■ Provided passage ■
Del Alma: An Introduction to the Exhibition

Del Alma: Latina Portraits from the Vincent Price Art Museum is an exhibition that presents an intergenerational group of portraits by Los Angeles-based Latina artists, who collectively explore portraiture and cultural identity through diverse forms of creative expression. Organized in partnership with The Music Center and on view at the Founders Room at the historic Dorothy Chandler Pavilion, the exhibition’s intimate portraits showcase how the selected artists carefully render their subject’s strength and likeness while also referencing broader themes of Latinx culture, pop aesthetics, genre painting, and matrilineal and interpersonal relationships. In this essay, I reflect on the historical movements and contemporary contexts of the Latina artists featured in the exhibition, offering a unique glimpse into the permanent collection at the Vincent Price Art Museum.

Margaret Garcia, Alma and Her Bitch. Oil on canvas, 1988. Photography by Joshua Schaedel. Courtesy of Vincent Price Art Museum.

Chicanas in El Movimiento

While diverse in origin, many of the selected artists in this exhibition identify as Chicana– and are central to the canon of contemporary Chicana art history. Historically, Chicano art was a male-dominated field amid an era of political strife, racist politics, and a Eurocentric art market that often ignored art by Chicanos. This collective attitude deemed them irrelevant to private collectors or within prominent cultural institutions. During the civil-rights era of the 1960s and 70s, Chicano youth fought for empowerment within their political and social standings through protest and artistic production. ‘El Movimiento’1 manifested outwardly as a politically fueled art movement against social and political inequality amongst Chicano youth, predominantly male-led and through large-scale public murals within Los Angeles. Although women were prominent in the Chicana Art Movement, they sought to articulate more clearly their role in society.2 

Excluded from mainstream galleries and public art spaces, many Chicana artists shifted towards different mediums, and by the mid to late 1970s, a great surge of (Chicana) women artists sought out possibilities of creating exhibitions of smaller, intimate and representational artworks that reflected different realities and perceptions.3 Artists featured in this exhibition like Patssi Valdez undeniably were witness to and participated in this shift of cultural and artistic production within Los Angeles.

■ What the task asks ■
Using the introduction to the Del Alma exhibition, decide whether each statement agrees with it, answering yes or no and quoting the deciding words: (a) The exhibition is on view at the Dorothy Chandler Pavilion. (b) Historically, Chicano art was a field dominated by women. (c) By the mid to late 1970s, many women artists were looking for ways to exhibit smaller artworks.

■ Entries shown ■
compound; symmetry; system; functional; remark; result
carbon disulfide (CS2); P6_3/mmc; -; rVV10; -; "N(E) within ~0.2 eV of EF 0.702 states/eV per atom; structural energy difference relative to the Cmce form 1504 meV per atom"
Hf4TaC5; I4/m; -; MS0; -; N(E) within ~0.2 eV of EF 0.170 states/eV per atom
Pt3Ni3Ge4; Cm; at 10 GPa; BLYP; -; N(E) within ~0.2 eV of EF 0.401 states/eV per atom
Y4Ag2ZnGa; R-3m; -; DFT-PBEsol; -; N(E) within ~0.2 eV of EF 0.925 states/eV per atom
Sc3TiSn2N2; P3m1; -0.8% biaxial strain in the (0001) plane; DFT (LDA); -; N(E) within ~0.2 eV of EF 0.392 states/eV per atom
Sc2Rh4CdAl; P4/mmm; at the lattice parameters of Sc2Rh4TlAl; DFT-r2SCAN; -; "N(E) within ~0.2 eV of EF 0.309 states/eV per atom; Hill shear modulus 72.83 GPa; Young's modulus E in the Hill approximation 188.7 GPa; elastic constant C11 250.9 GPa; elastic constant C12 100.6 GPa; elastic constant C13 110.9 GPa"
Nb5Ir; Cmmm; at 8 GPa; MS-B86bl; -; N(E) within ~0.2 eV of EF 0.558 states/eV per atom
Y4SeS2; R-3m; -; vdW-DF3-opt1; -; N(E) within ~0.2 eV of EF 0.537 states/eV per atom
FeCoPt2; P4/mmm; at the lattice parameters of MoCoPt2; DFT (LDA); -; "N(E) within ~0.2 eV of EF 0.820 states/eV per atom; average vF 3.724 10⁵ m/s; electron spin polarization in an energy window around EF -44.34 %; maximum local spin moment 2.920 μ_B"
MgSc2Sn2; P4/mbm; at the lattice parameters of MgSc2Ge2; optPBE-vdW; -; N(E) within ~0.2 eV of EF 0.406 states/eV per atom
CaCu6Ga2; P4/mmm; -; DFT-PBEsol; -; N(E) within ~0.2 eV of EF 0.359 states/eV per atom
V3Nb3Ge2Si; P-62m; at 20 GPa; OFR2; -; "N(E) within ~0.2 eV of EF 0.706 states/eV per atom; electron spin polarization in an energy window around EF -28.96 %; maximum local spin moment 0.896 μ_B"
Mn3CoSn4; P4/mmm; -; rSCAN; -; "N(E) within ~0.2 eV of EF 0.499 states/eV per atom; electron spin polarization in an energy window around EF -14.14 %; maximum local spin moment 3.461 μ_B"
LiMgPdSn-type CrFeCoGe; -; +1.6% biaxial strain parallel to (001); DFT (LDA); -; "N(E) within ~0.2 eV of EF 0.793 states/eV per atom; average vF 1.316 10⁵ m/s; electron spin polarization in an energy window around EF 95.89 %; maximum local spin moment 1.579 μ_B; magnetocrystalline anisotropy K per atom (K > 0 for an easy axis) -0.036 meV per atom; magnetocrystalline anisotropy energy density (positive for an easy axis) -0.521 MJ/m³"
FeTi2Ga2; P4/mbm; -1.5% biaxial strain parallel to (001); DFT-r2SCAN; -; "N(E) within ~0.2 eV of EF 0.562 states/eV per atom; electron spin polarization in an energy window around EF 7.24 %; maximum local spin moment 2.604 μ_B"
A15 Nb3Pt; -; -1% biaxial strain parallel to (110); vdW-DF3-opt2; -; N(E) within ~0.2 eV of EF 1.287 states/eV per atom
Ti3HfCN3; P4/mmm; +3% uniaxial deformation along [110]; r²SCAN+SOC; -; N(E) within ~0.2 eV of EF 0.389 states/eV per atom
Co2Pd5Cu; I4/mmm; -; GAM; -; "N(E) within ~0.2 eV of EF 1.722 states/eV per atom; electron spin polarization in an energy window around EF -82.83 %; maximum local spin moment 2.204 μ_B"
OsSn2; I4/mcm; -3% uniaxial strain along [100]; DFT-PBEsol; -; "N(E) within ~0.2 eV of EF 0.693 states/eV per atom; strain energy per atom 10.87 meV per atom; uniaxial stress (tension positive) -6.281 GPa"
FeCoPd6; P4/mmm; -1.5% biaxial strain parallel to (001); rVV10; -; "N(E) within ~0.2 eV of EF 1.205 states/eV per atom; electron spin polarization in an energy window around EF -61.79 %; maximum local spin moment 3.283 μ_B; magnetocrystalline anisotropy K per atom (K > 0 for an easy axis) 0.037 meV per atom; magnetocrystalline anisotropy energy density (positive for an easy axis) 0.398 MJ/m³; orbital moment of the most magnetic element 0.081 μ_B"
TaPtTe4; P2/m; -; DFT-r2SCAN; -; N(E) within ~0.2 eV of EF 0.559 states/eV per atom
lead dioxide (PbO2); I4_1/amd; +3% biaxial strain parallel to (100), zero out-of-plane strain; WC; -; "N(E) within ~0.2 eV of EF 0.759 states/eV per atom; strain energy per atom 20.03 meV per atom; average in-plane normal stress (+ tensile, − compressive) 5.610 GPa"
WZrTe4; Cmm2; -; OFR2; -; N(E) within ~0.2 eV of EF 0.533 states/eV per atom
Ni3Te4; R-3m; at 20 GPa; HISS; -; N(E) within ~0.2 eV of EF 0.453 states/eV per atom
Ta3Nb3Pt2; Pmm2; -; DFT-PBEsol; -; "N(E) within ~0.2 eV of EF 1.181 states/eV per atom; Hill shear modulus 97.02 GPa; Young's modulus E in the Hill approximation 255.6 GPa; Voigt-Reuss-Hill Poisson ratio ν_VRH 0.317; polycrystalline P-wave velocity 4.936 km s⁻¹; aggregate shear-wave velocity VS 2.554 km s⁻¹"
AlB2-type niobium diboride; P6/mmm; +2.25% [1-100]/[11-20] shear strain; SCAN; -; "N(E) within ~0.2 eV of EF 0.335 states/eV per atom; average vF 8.342 10⁵ m/s"
TiPt2Al; P4/mmm; at the lattice parameters of TiCu2Al; LAK; -; "N(E) within ~0.2 eV of EF 0.761 states/eV per atom; average vF 3.843 10⁵ m/s"
CdSrCrSnO6; F-43m; -; DFT-PBEsol; doubtful: the average over energy may be far from the value at the Fermi level itself, and can even change the other way; N(E) within ~0.2 eV of EF 0.375 states/eV per atom
Ni3InSnS2; R-3m; -1.5% biaxial strain parallel to (0001); DFT-PBEsol; -; "N(E) within ~0.2 eV of EF 0.484 states/eV per atom; strain energy per atom 3.653 meV per atom; average in-plane normal stress (+ tensile, − compressive) -2.641 GPa"
PdGa; Pm-3m; -; DFT-HSE06; -; "N(E) within ~0.2 eV of EF 0.293 states/eV per atom; average vF 10.39 10⁵ m/s"
V7Cu; I4/mmm; -; MVS; -; N(E) within ~0.2 eV of EF 1.075 states/eV per atom
Co7Au2; P-31m; -; PBEsol+SOC; -; "N(E) within ~0.2 eV of EF 0.966 states/eV per atom; maximum local spin moment 1.670 μ_B; max. abs. orbital moment on a single atom 0.084 μ_B"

■ Response to the exercise ■
(a) Yes: "on view at the Founders Room at the historic Dorothy Chandler Pavilion".
(b) No: "Historically, Chicano art was a male-dominated field".
(c) Yes: "by the mid to late 1970s, a great surge of (Chicana) women artists sought out possibilities of creating exhibitions of smaller, intimate and representational artworks".